LRU Cache from Scratch

#01 · 4,200 words

Every engineer has been asked to “design an LRU cache” at some point. Most reach for a hash map and a doubly-linked list — the right instinct. But the interesting part isn’t what data structures to use. It’s why this combination works, what trade-offs it encodes, and where it falls apart.

This post builds an LRU cache from first principles. We’ll start with the interface, derive the data structure from the access patterns, implement it in C, then explore what changes under concurrency, bounded memory, and production constraints.

The interface

Before any internal design, define the contract. An LRU cache supports two operations:

typedef struct LRUCache LRUCache;

// Returns NULL on cache miss.
void* lru_get(LRUCache *cache, const char *key);

// Evicts least-recently-used entry if at capacity.
void  lru_put(LRUCache *cache, const char *key, void *value);

Both operations must be O(1). That single constraint — constant time for both read and write — eliminates most candidate data structures and forces our hand toward a specific design.

Deriving the design

Let’s think about what O(1) requires:

O(1) lookup by key → hash map. Nothing else gives us constant-time key-based access.

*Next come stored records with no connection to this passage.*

{"compound": "Tl3SbCl6", "space_group": "Fm-3m", "system": "at 6 GPa", "method": "AM05", "volume per atom [Å3/atom]": 29.0}
{"compound": "Sb2Se3", "system": "sheet", "method": "r2SCAN+D4", "CBM depth below vacuum [eV]": 4.80}
{"compound": "MoNb", "space_group": "Pm-3m", "method": "MS2", "volume per atom [Å3/atom]": 16.5}
{"compound": "ZrSe2", "system": "ultrathin sheet", "method": "DFT (PBEsol)", "⟨dNN⟩ [angstrom]": 2.673, "vertical height h between the lowest and highest atoms [angstrom]": 3.159, "unit cell dimension a [angstrom]": 3.735, "mean distance between the zirconium site and the 6 closest atoms [angstrom]": 2.673}
{"compound": "cubic ZrCaO3", "system": "starting from the Pm-3m structure", "experiment": "volume 12.99 Å³/atom (diffraction)", "method": "MACE-MPA-0+D3(BJ) (machine-learned potential)", "volume per atom [Å3/atom]": 14.2}
{"compound": "ZnSn3O4", "space_group": "C2/m", "method": "rev-vdW-DF2", "electron effective mass [m₀]": 0.34}
{"compound": "B2AlAs3", "space_group": "Imm2", "method": "vdW-DF", "theoretical band-gap energy [eV]": 1.10}
{"compound": "SnHfPb2O6", "space_group": "Pmm2", "method": "DFT (PBEsol)", "unit cell dimension a [angstrom]": 4.109, "b lattice parameter [angstrom]": 5.772, "c-axis lattice parameter [angstrom]": 5.864, "ρ_calc [g/cm³]": 9.643, "⟨dNN⟩ [angstrom]": 2.104}
{"compound": "Bi2Te3", "system": "ultrathin sheet, under an in-plane biaxial strain of +1%", "method": "DFT (PBE)", "total energy per atom referenced to zero strain [meV per atom]": 1.280, "mean in-plane 2D stress (positive = tensile) [N/m]": 0.651}
{"compound": "AlBN2", "space_group": "R3m", "method": "DFT (LDA)", "incompressibility [GPa]": 264}
{"compound": "BiTaCaO6", "space_group": "F-43m", "method": "DFT (PBE)", "volume per atom [Å3/atom]": 15.1}
{"compound": "RhCo3Si4", "space_group": "R3", "method": "DFT (PBEsol)", "remark": "doubtful: it includes the strain energy of another functional's geometry", "heat of formation [eV atom⁻¹]": -0.71}
{"compound": "ordered GeHf0.5Zr0.5O3", "space_group": "P4/mmm", "method": "DFT (PBE)", "remark": "doubtful", "hole conductivity effective mass (directional harmonic mean) [m₀]": 1.665}
{"compound": "Ti2ZrPb3O9", "space_group": "P4mm", "system": "uniaxial strain ε = +2.4% along [001]", "method": "DFT (PBE)", "hole conductivity effective mass (directional harmonic mean) [m₀]": 0.662, "total energy per atom referenced to zero strain [meV per atom]": 0.486, "axial stress under uniaxial loading (tensile positive) [GPa]": 0.466}
{"compound": "BiI", "space_group": "P63/mmc", "experiment": "BiI (C2/m): volume 39.31 Å³/atom (diffraction)", "method": "DFT (LDA)", "volume per atom [Å3/atom]": 44.8}
{"compound": "Al3Cu", "space_group": "P4/mmm", "method": "r2SCAN+D4", "heat of formation [eV atom⁻¹]": -0.09}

O(1) eviction of the oldest entry → we need an ordering structure where removing the tail is constant time. A doubly-linked list gives us this.

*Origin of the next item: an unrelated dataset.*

rev-vdW-DF2 predicts that Ti6LiZn2Sn3 (space group C2/m) (remark: doubtful: it includes the strain energy of another functional's geometry) has a mixing energy relative to Ti$_{2}$ZnSn and Ti$_{2}$LiSn in the P4/mmm structure of -4.534 meV per atom.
compound; symmetry; case; functional; result
Ag2BaTe2; I4/mmm; -; HSE; calculated bandgap energy 1.5 eV
BC4Ni2Y3; I4mm; without spin polarization; r²SCAN; "ρ_calc 5.74 g/cc; cohesive energy of the solid 6.25 eV atom⁻¹; density of states at the Fermi level 0.217 per eV per atom"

O(1) “move to front” on access → when we read a key, it becomes the most recently used. We need to remove it from its current position and move it to the head. In a doubly-linked list, removal is O(1) if we have a pointer to the node — and the hash map gives us exactly that pointer.

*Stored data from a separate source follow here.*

Calculated properties

Compound; Space group; Functional; Result
Ni5Zn2Ga; I4/mmm, tetragonal; r²SCAN; "elastic constant (C11) 274 GPa; elastic constant (C12) 108 GPa; elastic constant (C13) 175 GPa; elastic constant (C33) 210 GPa; elastic constant (C44) 127 GPa; elastic constant (C66) 74.5 GPa"
C16H13N3S; P-1; r²SCAN+rVV10; "elastic constant (C44) 3.5 GPa; elastic constant (C55) 6.0 GPa; elastic constant (C66) 9.9 GPa; elastic constant (C14) -1.0 GPa; elastic constant (C15) 0.6 GPa; elastic constant (C16) 11.8 GPa"
LaRuSn; C2/m, monoclinic; r²SCAN; "elastic constant (C11) 108 GPa; elastic constant (C12) 50.0 GPa; elastic constant (C13) 48.2 GPa; elastic constant (C22) 150 GPa; elastic constant (C23) 50.5 GPa; elastic constant (C33) 138 GPa"
Sr4RhTaO8; Cmmm, orthorhombic; r²SCAN; "elastic constant (C11) 239 GPa; elastic constant (C12) 71.8 GPa; elastic constant (C13) 126 GPa; elastic constant (C22) 262 GPa; elastic constant (C23) 71.4 GPa; elastic constant (C33) 238 GPa"
Ta7Nb2Pd; P-1, triclinic; r²SCAN; "elastic constant (C11) 264 GPa; elastic constant (C12) 158 GPa; elastic constant (C13) 151 GPa; elastic constant (C22) 275 GPa; elastic constant (C23) 164 GPa; elastic constant (C33) 287 GPa"
padmaite (BiPdSe); -; r²SCAN; "elastic constant (C11) 136 GPa; elastic constant (C12) 61.8 GPa; elastic constant (C44) 27.0 GPa"
NaMg(SO4)F·2H2O; P21/m, monoclinic; r²SCAN; "elastic constant (C44) 24.0 GPa; elastic constant (C55) 23.6 GPa; elastic constant (C66) 29.5 GPa; elastic constant (C15) -11.7 GPa; elastic constant (C25) -9.2 GPa; elastic constant (C35) -10.0 GPa"
spiroffite (Mn2Te3O8); -; r²SCAN+U; "elastic constant (C44) 19.3 GPa; elastic constant (C55) 34.0 GPa; elastic constant (C66) 17.0 GPa; elastic constant (C15) 0.0 GPa; elastic constant (C25) 8.1 GPa; elastic constant (C35) -10.0 GPa"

The hash map stores key → node pointer. The linked list maintains recency order. They reference each other. Neither works alone.

Implementation

The node carries a key, a value, and pointers in both directions:

typedef struct Node {
    char         *key;
    void         *value;
    struct Node  *prev;
    struct Node  *next;
} Node;

typedef struct LRUCache {
    int       capacity;
    int       size;
    Node     *head;     // sentinel — most recent side
    Node     *tail;     // sentinel — least recent side
    HashTable *map;     // key → Node*
} LRUCache;

The sentinel nodes simplify edge cases. We never insert or remove the sentinels themselves — they just mark the boundaries. Every real node lives between head and tail.

The get operation

void* lru_get(LRUCache *cache, const char *key) {
    Node *node = hashtable_get(cache->map, key);
    if (!node) return NULL;

    // Move to front: detach, then reattach after head.
    detach(node);
    attach_after(cache->head, node);

    return node->value;
}

Two pointer swaps for detach, two for attach. Constant time. The hash map lookup is O(1) amortised. Total: O(1).

Trade-offs and extensions

Concurrency — a single lock serialises all access. Sharding by key hash gives per-shard locks. At extreme scale, a lock-free approach with CAS on the linked list pointers is possible but rarely worth the complexity.

Size-bounded vs count-bounded — most real caches bound by memory, not entry count. This means tracking the size of each value and evicting until you’re under budget, not just evicting one entry.